_Exercise requirements_. Whichever lines of the material contain "Cmcm", copy each of them.

_Given records_.

cubic perovskite barium titanate, +1% uniaxial strain along [110] by rigid-ion Morse (force field) => volume 13 A^3/atom [experiment: unstrained BaTiO3 (Pm-3m): volume = 12.89 Å³/atom (diffraction)]
TaPtGe (P4/nmm) by MACE-MPA-0 (machine-learned potential) => stiffness matrix element C11 97.01 GPa, stiffness matrix element C12 116.9 GPa, stiffness matrix element C13 121.2 GPa, stiffness matrix element C33 332.8 GPa, stiffness matrix element C44 -113.7 GPa
W$_2$S$_3$Se (P3m1), at 1.5 GPa by GFN1-xTB (tight binding) => calculated band gap 1.5 eV
HfTi$_3$O$_8$ (Cm) by HSEsol => calculated band gap 4.4 eV
SiO$_2$ (silica) (P6$_3$22), +1.2% biaxial strain in the (0001) plane by Tersoff (force field) (remark: without LO-TO splitting) => highest phonon wavenumber at q = 0 (without LO–TO splitting) 1231 cm⁻¹ [experiment: unstrained SiO2 (rutile (stishovite), P42/mnm): highest zone-centre phonon = 967 cm⁻¹ (Raman scattering)]
Al$_3$NP$_2$ (P3m1) by revPBE (remark: without LO-TO splitting) => highest phonon wavenumber at q = 0 (without LO–TO splitting) 644 cm⁻¹
CaBi$_2$O$_4$ (R3m) by GGA-PBE => lattice parameter along the a axis 7.055 Å, c 17.30 Å, theoretical density 6.975 g cm⁻³, avg. NN distance r$_{NN}$ 2.317 Å, minimum distance from Bi to any other atom 2.249 Å
delta-vanadium pentoxide by MACE-MPA-0 (machine-learned potential) => volume 11 A^3/atom [experiment: V2O5 (Pmmn): volume = 12.65 Å³/atom (diffraction)]
TaNb$_3$C$_4$ (Pmmm), +3% uniaxial strain along [001], other dimensions held by GGA-PBE => average DOS within approximately ±0.2 eV of the Fermi level 0.358 states/eV per atom
YSc$_2$In$_2$N$_5$ (Cmcm) by r²SCAN => volume 13 A^3/atom
cinnabar HgTe (P3121) by MACE-MPA-0 (machine-learned potential) => minimum optical phonon frequency ω$_{min}$ at the Γ point (imaginary modes negative) 23.58 cm⁻¹
TiMo$_2$CrB$_4$ (Amm2), -1% biaxial strain in the (100) plane by PET-OMat-S (machine-learned potential) => energy relative to the unstrained structure 3.343 meV atom⁻¹, avg. in-plane stress (+ = tension) -5.580 GPa
InGaAs$_2$ (Pmn2$_1$) by SCAN => volume 25 A^3/atom
Ga3P2Sb (I-4m2) by r²SCAN => Debye temperature derived from elastic moduli 364.9 K
Mn$_6$ZnGeC$_2$ (P4/mmm), +1.5% uniaxial strain along [001], other dimensions held by AM05 => average DOS within approximately ±0.2 eV of the Fermi level 0.773 states/eV per atom, spin polarisation near the Fermi level -34.44 %, largest atomic spin magnetic moment 1.930 Bohr magnetons
SbPbS$_2$ (P6$_3$/mmc) by r²SCAN => calculated band gap 0.0 eV
TaVO5 (P2/m), +1% biaxial strain in the (001) plane by GGA-PBEsol => energy relative to the unstrained structure 0.346 meV atom⁻¹, avg. in-plane stress (+ = tension) 0.619 GPa
ScAl3N4 (Cm) by PET-MAD-S 1.6 (machine-learned potential) => enthalpy of formation -1.6 eV per atom
Mg$_2$CdZn$_2$O$_5$ (R3m) by MACE-MPA-0 (machine-learned potential) => volume 13 A^3/atom
AuGa4 (Ccce) by GGA-PBE => calculated band gap 0.0 eV
Cu$_2$GeSe$_3$ (copper germanium selenide) (Cc) by SevenNet-l3i5 (machine-learned potential) => volume 22 A^3/atom [experiment: volume = 21.48 Å³/atom (293 K, diffraction)]
PbHfO$_2$S (P4/mmm), at 15 GPa by GGA-PBEsol => calculated band gap 1.2 eV
CoPtCu$_6$ (P$\bar{6}$m2) by PET-OMat-S (machine-learned potential) => stiffness matrix element C44 40.76 GPa
Sr$_2$SbCl (P4/mmm) by GGA-PBEsol => volume 34 A^3/atom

dried amorphous SiO2, with strained, exposed Si and 1.4 free OH per nm², reaction PH2(tBu) → PH2* + tBu* (opening one of the surface's Si-O bonds; PH2(tBu) = (tert-butyl)phosphine), 1.45 nm² cell, gas at 10 Pa | transition-state theory on optB88-vdW//r2SCAN+rVV10 (remark: r2SCAN+rVV10 missed its lab check on sticking probabilities; one patch of a glass that a learned potential made; the slab has a lower form; with estimated vibrations) | decadic logarithm of the rate coefficient in s⁻¹ for reaction out of the adsorbed state at 250 °C: -5.4
amorphous HfO2 with 6.7 OH per nm², reaction Ru(dmpd)2 → Ru(dmpd)* + dmpd* (Ru(dmpd)2 = bis(2,4-dimethylpentadienyl)ruthenium), 1.19 nm² cell, gas at 10 Pa | transition-state theory on optB88-vdW//r2SCAN+rVV10 (remark: r2SCAN+rVV10 missed its lab check on sticking probabilities; a lower path may exist; crowded by its periodic images; one patch of a glass that a learned potential made; other bonds change too; the saddle may be that of another motion; with estimated vibrations) | decadic logarithm of the rate coefficient in s⁻¹ for reaction out of the adsorbed state at 250 °C: -15.6
amorphous Al2O3 film surface with an areal OH density of 7.2/nm², reaction O-H* + AlMe2(OiPr) → O-AlMe2* + iPrOH (AlMe2(OiPr) = isopropoxodimethylaluminium) at a full inhibitor layer of bis(dimethylamino)dimethylsilane (bound by SiMe2(NMe2)2 + H* → SiC4H12N* + C2H7N; 1.8 per nm²), 1.11 nm² cell, gas at 10 Pa | transition-state theory on ωB97M-V//r2SCAN+rVV10 (remark: not checked against measurements; one patch of a glass that a learned potential made; the slab has a lower form; with estimated vibrations) | decadic logarithm of the rate coefficient in s⁻¹ for reaction out of the adsorbed state at 250 °C: 0.0
a-Si3N4 surface bearing 4.3 NH2 groups and 4.3 NH groups per nm², reaction [C5H7O2]* + HfCp2Me2 → Me* + [C5H7O2]Hf(C5H5)2Me (HfCp2Me2 = bis(cyclopentadienyl)dimethylhafnium) at a full inhibitor layer of acetylacetone (enol) (bound by Hacac + NH2* → C5H7O2* + NH3; 3.4 per nm²), less one molecule per cell,, 1.16 nm² cell, gas at 10 Pa | transition-state theory on ωB97M-V//r2SCAN+rVV10 (remark: not checked against measurements; from a constrained structure, not a true saddle; its edge-sharing tetrahedra may be unusually reactive; one patch of a glass that a learned potential made; the slab has a lower form; with estimated vibrations) | decadic logarithm of the rate coefficient in s⁻¹ for reaction out of the adsorbed state at 250 °C: -33.4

Simulation summary

r2SCAN gives a hole trapped by its own lattice distortion in orthorhombic Ba1 Cu2 Se2 (space group Pnma) (remark: no self-trapped carrier was found) a polaron stabilization energy of 0.00 eV.
HSE06 gives substitutional Ni on the Hf site in orthorhombic HfO₂ (hafnium oxide) (space group Pca2₁) a transition level (-3/-4) above E_v of 5.69 eV and a transition level (-3/-4) below E_c of 0.39 eV.
r2SCAN+rVV10 with HSE06 band edges gives a Ga-site vacancy in monoclinic Br1 Ga1 Po1 (space group P2₁/c) (in the growth that favours it most) a charge-state +3 formation energy (E_F at the VB maximum) of 0.99 eV, a charge-state +2 formation energy (E_F at the VB maximum) of 1.21 eV, a charge-state +1 formation energy (E_F at the VB maximum) of 1.10 eV, a charge-state 0 formation energy (E_F at the VB maximum) of 1.95 eV, a charge-state -1 formation energy (E_F at the VB maximum) of 3.02 eV and a charge-state -2 formation energy (E_F at the VB maximum) of 4.53 eV.
r2SCAN with HSE06 band edges gives an interstitial H atom in monoclinic Ga2 Ge2 O8 Sr1 (space group P2₁/c) an unpaired-spin count for q = +1 of 0.00, an unpaired-spin count for q = 0 of 1 and an unpaired-spin count for q = -1 of 0.00.
r2SCAN predicts that a (0001)-oriented hexagonal La7 Pt3 surface (space group P6₃mc) (a half layer of La termination above 3 La and, on the other side, a half layer of La termination above 3 Pt) has a surface energy averaged over both terminations of 0.87 J m-2 and a mean direction-averaged surface stress (tensile positive) of 0.2 N/m.
r2SCAN with HSE06 band edges gives substitutional Ni on the Mg site in orthorhombic Cu1 Mg1 P1 (space group Pnma) (in the growth that favours it most) (remark: further charges may be stable) a formation energy with the Fermi level at midgap of 1.24 eV.
DD-RSH-CAM gives substitutional N on the O site in rhombohedral B2 Bi1 O6 Sc1 (space group R3̄) a triple donor level (+3/+2) above E_v of 0.39 eV, a triple donor level (+3/+2) below E_c of 5.97 eV, an acceptor ionization energy (0/-1) of 2.49 eV and an acceptor level (0/-1) below E_c of 3.87 eV.
r2SCAN+rVV10 predicts that paired Sb-on-Sr and Sr-on-Sb antisites in monoclinic Sb2 Sr1 (space group P2₁/m) (charge: 0) has a defect formation energy E_form of a closely spaced antisite pair of 2.34 eV.
r2SCAN predicts that an electron trapped by its own lattice distortion in rhombohedral Na1 O12 P3 Sn2 (space group R3̄c) has a polaron stabilization energy of 0.57 eV, an E_c − E_t of 2.51 eV and a strain energy of the distorted lattice of 1.94 eV.
HSE06 predicts that the (110) surface of SnVO4 (space group Cmmm) (ending in O over Sn, from the bulk band edges) has a conduction band minimum below the vacuum level of 5.95 eV.
r2SCAN gives the (110) surface of BeGeP2 (space group I-42d) (ending in P over BeGe, from the bulk band edges) a VBM depth below vacuum of 5.56 eV.
HSE06 gives a N-site vacancy in monoclinic C₁₂H₁₀CdN₂O₈ (space group P2/c) a donor level (+1/0) above E_v of 1.81 eV, a donor ionization energy (+1/0) of 1.72 eV, an acceptor ionization energy (0/-1) of 3.11 eV and an acceptor level (0/-1) below E_c of 0.42 eV.
r2SCAN+rVV10 with HSE06 band edges predicts that Tm on Hg's site in HgZn2Se3 (space group Cc) (in the growth that favours it most) has a formation energy with the Fermi level at midgap of 1.14 eV.
r2SCAN with HSE06 band edges predicts that an interstitial H atom in bridgmanite (magnesium metasilicate) (space group Pnma) has a transition level (+1/-1) above E_v of 6.03 eV and a transition level (+1/-1) below E_c of 1.91 eV.
HSE06 predicts that substitutional Mg on the Cu site in orthorhombic Ag1 Cu2 P1 S4 (space group Pmn2₁) has a transition level (+1/-1) above E_v of 2.07 eV and a transition level (+1/-1) below E_c of 0.35 eV.
HSE06 predicts that a (0 0 1)-oriented triclinic As1 Ca1 O3 surface (space group P1̄) (O (out of AsO₂) termination above AsO (out of AsO₂) and As, from the bulk band edges) has a VBM depth below vacuum of 8.51 eV.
Calculated properties

According to HISS, B1 beryllium sulfide (remark: doubtful: it includes the strain energy of another functional's geometry) has an energy relative to wurtzite of 649.8 meV atom⁻¹. According to PET-OMat-S+D3(BJ) (machine-learned potential), aluminum nitride (R3m) has an energy relative to wurtzite of 13.56 meV atom⁻¹.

PBE predicts that orthorhombic HfSnGeSiO<sub>8</sub> [Pmmm, orthorhombic] (remark: doubtful: it includes the strain energy of another functional's geometry) has a formation energy per atom of -2.1 eV/atom.

LDA predicts that monoclinic Al<sub>3</sub>In<sub>5</sub>N<sub>4</sub>P<sub>4</sub> [Cm, monoclinic] has a formation energy per atom of -0.3 eV/atom.

PBEsol predicts that a two-dimensional crystal of tetragonal CuSnO<sub>2</sub> [P4mm, tetragonal] (1 ML) (remark: doubtful: it includes the strain energy of another functional's geometry) has a formation energy per atom of -0.8 eV/atom.

PW91 gives monoclinic ScIn<sub>2</sub>Cu<sub>3</sub>O<sub>6</sub> [C2/m, monoclinic] (remark: doubtful: it includes the strain energy of another functional's geometry) a formation energy per atom of -1.5 eV/atom.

Within r2SCAN+U, VWO₄ (vanadium tungsten oxide) (space group Pbcn) is found to have a resistivity times mean free path along worst axis of 846 ×10⁻¹⁶ Ω m² and a spin polarisation of current of 100 %.
HfNi₁₅Sb₄ (hafnium nickel antimonide) (space group P4/mmm) was studied in r²SCAN, where its states at the Fermi level equals 0.76 per eV per atom.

Simulation summary

1. β-cristobalite SiO2 [I-42d]: LDA energy of formation -3.14 eV per atom [measured: SiO2 (quartz, P3121): formation enthalpy = -914.4 kJ/mol (298 K)]
2. Bi₃Mg₆Sb [Cm]: PET-OMAD-S (machine-learned potential) energy of formation -0.27 eV per atom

DFT results

crystal & space group & method & result \\
\hline
CGeTiV & P-3m1, no. 164 & DFT (r2SCAN) & volume per atom 12.5 Å^3/atom \\
AgIn4Pt3Sr2 & P-4m2, no. 115 & DFT (r2SCAN) & strontium 4d density of states at the Fermi energy per eV per strontium atom 0.46; platinum 5d density of states at the Fermi energy per eV per platinum atom 0.27; silver 4d density of states at the Fermi energy per eV per silver atom 0.054; indium 5s density of states at the Fermi energy per eV per indium atom 0.071; indium 5p density of states at the Fermi energy per eV per indium atom 0.55 \\
BaMgRhZn2 & P4/mmm, no. 123 & DFT (r2SCAN) & barium 5d density of states at the Fermi energy per eV per barium atom 1.13; rhodium 4d density of states at the Fermi energy per eV per rhodium atom 0.22; zinc 3d density of states at the Fermi energy per eV per zinc atom 0.009 \\
InRuZr6 & R-3, no. 148 & DFT (r2SCAN) & modulus of elasticity in shear 49.5 GPa; tensile modulus 127 GPa; ν 0.28; ρ 7.33 g/cm³; hydrostatic bulk modulus 96.8 GPa; A^U 0.17 \\
AsCdO5Tl & C2/c, no. 15 & DFT (r2SCAN) & nearest-neighbour bond length d(As–O) 1.69 angstrom; nearest-neighbour bond length d(Tl–O) 2.06 angstrom; nearest-neighbour bond length d(Cd–O) 2.12 angstrom \\
Zr2Ru & Cmcm & DFT (r2SCAN) & density of states at the Fermi energy 0.68 per eV per atom \\
cesium chromium trichloride & C2/c, no. 15 & r2SCAN+U+rVV10 & energy offset ΔE to the next same-spin valence band 1.02 eV \\
Ba2In2O5 & Ima2 & DFT (r2SCAN) & V_zz(Ba) 6.37 ×10²¹ V/m²; asymmetry parameter of the electric field gradient at Ba 0.45; size of the Ba NMR quadrupolar coupling C_Q 36.4 MHz; highest zero-field quadrupole resonance frequency of the Ba nuclei 18.8 MHz \\
AcAlO6Pu & P312, no. 149 & r2SCAN shifted to the HSE06 gap & static index of refraction (electronic only) 2.05; high-frequency dielectric constant 4.20; refractive index n (λ = 589 nm) 2.13; Δn(λ → ∞) 0.168; double refraction for 589 nm light 0.217; Abbe's number 14 \\
C2InNb4S & P-6m2, no. 187 & DFT (r2SCAN) & ω_p 4.39 eV; Fermi velocity v_F (rms) 5.58 ×10⁵ m/s; resistivity–mean free path product (ρλ) 15.1 ×10⁻¹⁶ Ω m²; ħω_p,min 2.10 eV; maximum Drude plasma frequency 5.17 eV; product of resistivity and electron mean free path along the most favourable axis 11.2 ×10⁻¹⁶ Ω m² \\
Fe2IrPt & I4/mmm, no. 139 & DFT (r2SCAN) & density of states at the Fermi energy 0.51 per eV per atom \\
Ba3O12Sb2SrY2 & R3, no. 146 & DFT (r2SCAN) & bulk modulus B_0 142 GPa \\
RbK2UTe4 & P2/m & r2SCAN+rVV10 & m_h at 8° to the (001) plane normal 1.1 mₑ; hole effective mass along b 1.1 mₑ; hole band mass in a direction inclined at 8° to [100] 1.4 mₑ \\
F6Na3Pb & R3, no. 146 & r2SCAN shifted to the HSE06 gap & ordinary index n_o at 589 nm (E ⊥ c) 1.41; refractive index along the c axis at 589 nm 1.33 \\
Cs2Cu2S4Ti & P4_2/mcm, no. 132 & hybrid DFT (HSE06) & calculated energy gap 2.54 eV \\
BFO3Pb2 & P6_3/m, no. 176 & r2SCAN with spin–orbit coupling & energy separation of the spin-split valence bands 0.00 meV; valence-band spin-splitting strength α_v 0.00 eV Å; spin splitting of the conduction band 0.00 meV; spin-splitting coefficient α for conduction electrons 0.00 eV Å \\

_Solution to the problem_.
YSc$_2$In$_2$N$_5$ (Cmcm) by r²SCAN => volume 13 A^3/atom
Zr2Ru & Cmcm & DFT (r2SCAN) & density of states at the Fermi energy 0.68 per eV per atom \\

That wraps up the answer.